SPEND AN EVENING AT THE DRIVE-IN Three Bay Area enterprises have yet to yield their land to development

Dusk unrolls its blue-black backdrop earlier and earlier these days. Fussy weather patterns blow hot and cold, forcing Bay Area residents to make costume changes faster than Superman in a public telephone booth (or, these days, a three-minute souvenir/passport photo booth).

This fleeting interim the respite between hot, languid summer nights and drawn-out, damp winter darkness this is the time for bucket-seat viewing at the drive-in theater. Not as many teen-agers pop out of old Chevrolet trunks, like clowns from the circusmobile. Rolled-up windows shut out ambient sounds of kids tussling over king-size candy bars or running commentary on the movie.

Earlier nights mean old fogies like me can watch a double feature and burrow under the bedcover by 1 a.m. Outdoor types can wrap themselves in a favorite security blanket while lounging in lawn chairs. Best yet, the slight nip in the air gives a ready excuse to snuggle up (with the most chaste intentions, of course).

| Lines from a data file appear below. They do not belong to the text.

Computed values

AuCo2Ti in P4/mmm | r2SCAN | absolute value of the nuclear quadrupole coupling constant of cobalt 10.5 MHz | highest pure quadrupole resonance frequency of cobalt 2.24 MHz
LaPdAl2Ge in I4mm | r2SCAN | absolute value of the nuclear quadrupole coupling constant of palladium 25.6 MHz | highest pure quadrupole resonance frequency of palladium 7.69 MHz | main component Vzz of the EFG tensor at Al 2.85 ×10²¹ V/m² | EFG asymmetry (Al) 0.43 | absolute value of the nuclear quadrupole coupling constant of aluminum 10.1 MHz | highest pure quadrupole resonance frequency of aluminum 2.93 MHz
RbZn2HP2O8 in P-1 | r2SCAN | absolute value of the nuclear quadrupole coupling constant of hydrogen 0.184 MHz | highest pure quadrupole resonance frequency of hydrogen 0.144 MHz
SrMoSbO6 in P-31c | r²SCAN+U | absolute value of the nuclear quadrupole coupling constant of molybdenum 8.26 MHz | highest pure quadrupole resonance frequency of molybdenum 2.47 MHz | main component Vzz of the EFG tensor at Sb 2.70 ×10²¹ V/m² | EFG asymmetry (Sb) 0.05 | absolute value of the nuclear quadrupole coupling constant of antimony 35.5 MHz | highest pure quadrupole resonance frequency of antimony 10.6 MHz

Q: What does PET-MAD-S 1.6+D3(BJ) (machine-learned potential) give for Cd3SeTe2 (I-4m2)?
A: The volume is 32.4 Å^3/atom.

Task: estimate the DFT (LDA) result for hexagonal Hf₂NZn (P6₃/mmc, No. 194) (P = 3 GPa).
Answer: volume 14.6 Å^3/atom

In the lab, CuSn (P63/mmc) shows a volume of 19.33 Å³/atom (diffraction).
Task: estimate the DFT (PBEsol) result for hexagonal CuSn (P6/mmm, No. 191).
Answer: volume 18.8 Å^3/atom

Task: estimate the DFT (PBEsol) result for tetragonal CuPt₂W (P4/mmm, No. 123) (-1.5% isotropic strain within the (100) plane).
Answer: volume 13.9 Å^3/atom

## B2 AlPt (Pm3̄m)
TPSS results
formation energy per atom: -0.9 eV per atom
lab value: AlPt (P213): formation enthalpy -199.9 kJ/mol, or -1.036 eV/atom (quoted from the de Boer and Pretorius compilations)

## ordered In₀.₅Ga₀.₅S₀.₅Se₀.₅ (P6̄m2)
MACE-MPA-0+D3(BJ) (machine-learned potential) results
average volume per atom: 26 Å³ per atom

## cubic lutetium dihydride
rev-vdW-DF2 results
average volume per atom: 10 Å³ per atom
lab value: volume 10.62 Å³/atom (diffraction)

## cubic cesium lead tribromide, (111)-plane biaxial strain: +3%, cell clamped out of plane
PET-OMat-S (machine-learned potential) results
strain energy: 9.058 meV/atom
direction-averaged in-plane stress σ_ip (positive for tension): 1.050 GPa

## B₄Fe₂Mo (Immm), -1.5% axial strain in the [010] direction
GGA-PBEsol results
DOS within ~0.2 eV of E_F: 0.553 states/eV per atom
spin polarization ratio near the Fermi energy: -65.67 %
largest local spin magnetic moment μ_spin: 0.749 μB
strain energy: 1.889 meV/atom
uniaxial stress (+ tensile, − compressive): -4.402 GPa

## HgNa₄Sb₂ (R3̄m)
GGA-PBEsol results
remark: doubtful
ε_∞ (isotropic average): 7.430
polarization-averaged long-wavelength refractive index: 2.726

## F₂I₂KY (R3m)
PBE+D3(BJ) results
remark: doubtful
conduction-band effective mass: 3.68 m0

## Al₂N₄ScY (R3̄m)
GGA-PBEsol results
average volume per atom: 11 Å³ per atom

At the LDA level, the (101) surface plane of Ge2Si in I41/amd (slab thickness 11.6 Å, H-passivated) shows an ionization energy of 4.51 eV.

Simulation summary

formula; space group; functional; E_f [eV/atom]
YSc2Ir3; P4/mmm; GGA-PBEsol; -0.89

DFT results

Co5 Zr1 (space group P6/mmm) by r²SCAN → mean atomic volume 12.9 Å³ per atom
Cd2Hg4S3Se3 (space group P3m1), +1.2% biaxial strain in the (0001) plane by r²SCAN → mean atomic volume 28.0 Å³ per atom
Cu1 Pd1 Ti4 (space group P4/mmm) by BLYP → mean atomic volume 16.5 Å³ per atom
Mo1 Nb1 Se6 W1 (space group Cm), under 3 GPa by rVV10 → N(E) within ~0.2 eV of EF 0.429 states/eV per atom
Ag2 Cu2 Eu1 Ge4 Na1 (space group C222) by r²SCAN → net magnetic moment μ 0.68 μB per atom
Sn1 Ti3 (space group Cmcm), -4.5% (001) biaxial strain, out-of-plane dimension fixed by vdW-DF-cx → N(E) within ~0.2 eV of EF 0.871 states/eV per atom, E_strained − E_unstrained 73.47 meV atom⁻¹, mean biaxial stress (tension positive) -16.62 GPa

We are so dependent on our cars here in the Bay Area, yet we’ve eliminated most true vehicular hangouts. Land and auto alike have changed their layout: the first bulldozed for development, the second squeezed by efficiency and luxury options. The Island Drive In right outside Alameda’s Webster Tube has long given way to condominiums and pristine green lawns. White screens stare out blankly over Interstate 880 from Alameda’s Coliseum Drive In, which opened in 1964. The swap meet, usually symbiotic partner to the drive-in, still gathers five days a week, but a projector hasn’t flickered there in years.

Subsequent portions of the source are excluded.